That should not be complicated to implement. Basically you could run 'clearm-task execute --id taskid' as the sagemaker cmd. Can you manually launch it on sagemaker?
Sagemaker will make that easy, especially if I have sagemaker as the long tail choice. Granted at a higher cost
I think my main point is, k8s glue on aks or gke basically takes care of spinning new nodes, as the k8s service does that. Aws autoscaler is kind of a replacement , make sense?
For different workloads, I need to habe different cluster scaler rules and account for different gpu needs
AgitatedDove14 - i had not used the autoscaler since it asks for access key. Mainly looking for GPU use cases - with sagemaker one can choose any instance they want and use it, autoscaler would need set instance configured right? need to revisit. Also I want to use the k8s glue if not for this. Suggestions?

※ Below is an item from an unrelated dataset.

0.9 Å, Bi₂Fe₂ at 1.3 Å, O at 1.7 Å (the cut goes through a plane of O₃, and leaves it partly filled, with O₂), which ranks 0.12 J/m² behind: electron barrier 1.01 eV, hole barrier 2.37 eV, dipole +0.13 eV and work of separation 1.74 J/m², with a bare ionisation energy of 7.19 eV for BiFeO₃ and Si–O nearest across (its joined cell's furthest atom, of O, moved 0.70 Å)", "another pair of endings ties with the first, in this ranking or in the potential's alone, so its values could have come first"], "bonding": "shortest distance across 1.85 Å (Fe–O, the film's atom first); contacts within 1.17 times their covalent radii and 0.7 Å of both atoms' shortest: Fe–O 4.5 per nm² at 1.85–1.87 Å, Co–O 2.3 per nm² at 2.08 Å, Co–Bi 4.5 per nm² at 2.69–2.74 Å", "magnetism": ["bulk BiFeO₃ is antiferromagnetic, with 4.0 µB on Fe, which came lowest from 6 collinear starts in VASP's r²SCAN before it was relaxed, by 89 meV for each magnetic atom; longer and non-collinear orders weren't tried, and the real crystal's may differ", "in our DFT code's spheres, which differ from VASP's, its magnetic atoms nearest the interface have 3.6 µB on Fe, against 3.5 to 3.7 µB on Fe at the bare face; inside the slab they have 3.7 to 3.8 µB on Fe", "BiFeO₃'s cells are counted as magnetic ones, and its slab's moments needn't cancel", "BiFeO₃'s edges leave out spin–orbit coupling", "bulk Co₂FeSi is ferromagnetic, with 1.5 µB on Co and 3.1 µB on Fe and 6.0 µB for each formula unit, which came lowest from 10 collinear starts in VASP's r²SCAN before it was relaxed, by 186 meV for each magnetic atom; longer and non-collinear orders weren't tried, and the real crystal's may differ", "in our DFT code's spheres, which differ from VASP's, its magnetic atoms nearest the interface have 1.2 to 1.6 µB on Co and 2.8 µB on Fe, against 1.5 µB on Co and 3.2 µB on Fe at the bare face; inside the slab they have 1.4 µB on Co and 3.0 to 3.1 µB on Fe", "with spins started as in the bulk, the joined cell has 68.5 µB, and its parts 69.1"], "moments_of_the_structures_atoms_bohr_magnetons": [-0.18, 0.09, -0.06, 0.0, -0.0, 3.6, -3.5, 0.11, -0.01, 0.07, 0.03, -0.06, -0.07, -0.0, 0.0, 3.69, -3.69, 0.06, 0.05, 0.06, -0.08, -0.06, -0.06, -0.0, 0.0, 3.73, -3.74, 0.07, 0.07, 0.07, -0.06, -0.06, -0.06, -0.0, 0.0, 3.74, -3.74, 0.07, 0.07, 0.06, -0.07, -0.06, -0.07, -0.0, 0.0, 3.74, -3.75, 0.06, 0.04, 0.08, -0.04, -0.08, -0.04, -0.0, 0.0, 3.68, -3.69, 0.02, 0.06, -0.03, -0.06, 0.05, -0.02, -0.02, -0.04, 3.56, -3.6, 0.03, 0.0, 0.12, 1.58, 1.57, 3.1, -0.05, 1.46, 1.47, 3.02, -0.02, 1.45, 1.45, 3.05, -0.02, 1.46, 1.47, 3.03, -0.01, 1.43, 1.36, 3.0, -0.01, 1.17, 1.55, 2.85, -0.03, 1.58, 1.57, 3.1, -0.05, 1.47, 1.47, 3.02, -0.02, 1.45, 1.45, 3.06, -0.02, 1.47, 1.47, 3.03, -0.02, 1.41, 1.36, 3.0, -0.01, 1.16, 1.6, 2.84, -0.03], "structure": {"cell_A": [[5.586, 0.0, 0.0], [0.056, 7.88, 0.0], [0.0, 0.0, 44.8]], "symbols": "O O O Bi Bi Fe Fe O O O O O O Bi Bi Fe Fe O O O O O O Bi Bi Fe Fe O O O O O O Bi Bi Fe Fe O O O O O O Bi Bi Fe Fe O O O O O O Bi Bi Fe Fe O O O O O O Bi Bi Fe Fe O O O Co Co Fe Si Co Co Fe Si Co Co Fe Si Co Co Fe Si Co Co Fe Si Co Co Fe Si Co Co Fe Si Co Co Fe Si Co Co Fe Si Co Co Fe Si Co Co Fe Si Co Co Fe Si", "substrate_atoms": 70, "positions_from_the_learned_potential_A": [[1.24, 6.65, 7.03], [1.95, 2.04, 7.39], [0.56, 4.12, 8.03], [2.81, 3.88, 8.29], [2.51, 0.03, 8.03], [0.45, 2.3, 8.65], [0.47, 5.92, 8.52], [0.59, 0.46, 8.96], [2.13, 5.9, 9.53], [4.46, 2.7, 9.63], [1.82, 2.82, 9.95], [4.9, 6.09, 9.97], [3.37,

As in if there are jobs, first level is new pods, second level is new nodes in the cluster.
BTW is it cheaper than ec2 instance? Why not use the aws autoscaler ?
Got it. Never ran GPU workload in EKS before. Do you have any experience and things to watch out for?
Running multiple k8s_daemon rightt? k8s_daemon("1xGPU")
and k8s_daemon('cpu')
right?
Aws autoscaler will work with iam rules along as you have it configured on the machine itself. Sagemaker job scheduling (I'm assuming this is what you are referring to, and not the notebook) you need to select the instance as well (basically the same as ec2). What do you mean by using the k8s glue, like inherit and implement the same mechanism but for sagemaker I stead of kubectl ?
Do you have any experience and things to watch out for?
Yes, for testing start with cheap node instances 🙂
If I remember correctly everything is preconfigured to support GPU instances (aka nvidia runtime).
You can take one of the templates from here as a starting point:
https://aws.amazon.com/blogs/compute/running-gpu-accelerated-kubernetes-workloads-on-p3-and-p2-ec2-instances-with-amazon-eks/
AgitatedDove14 - any pointers on how to run gpu tasks with k8s glue. How to control the queue and differentiate tasks that need cpu vs gpu in this context
Basic setup:
glues service per "job template" (e.g. k8s resources, for example cpu requirement, or gpu requirement).
queue per glue service, e.g. cpu_machine
queue, and 1xGPU
queue
wdyt?
AgitatedDove14 aws autoscaler is not k8s native right? That's sort of the loose point I am coming at.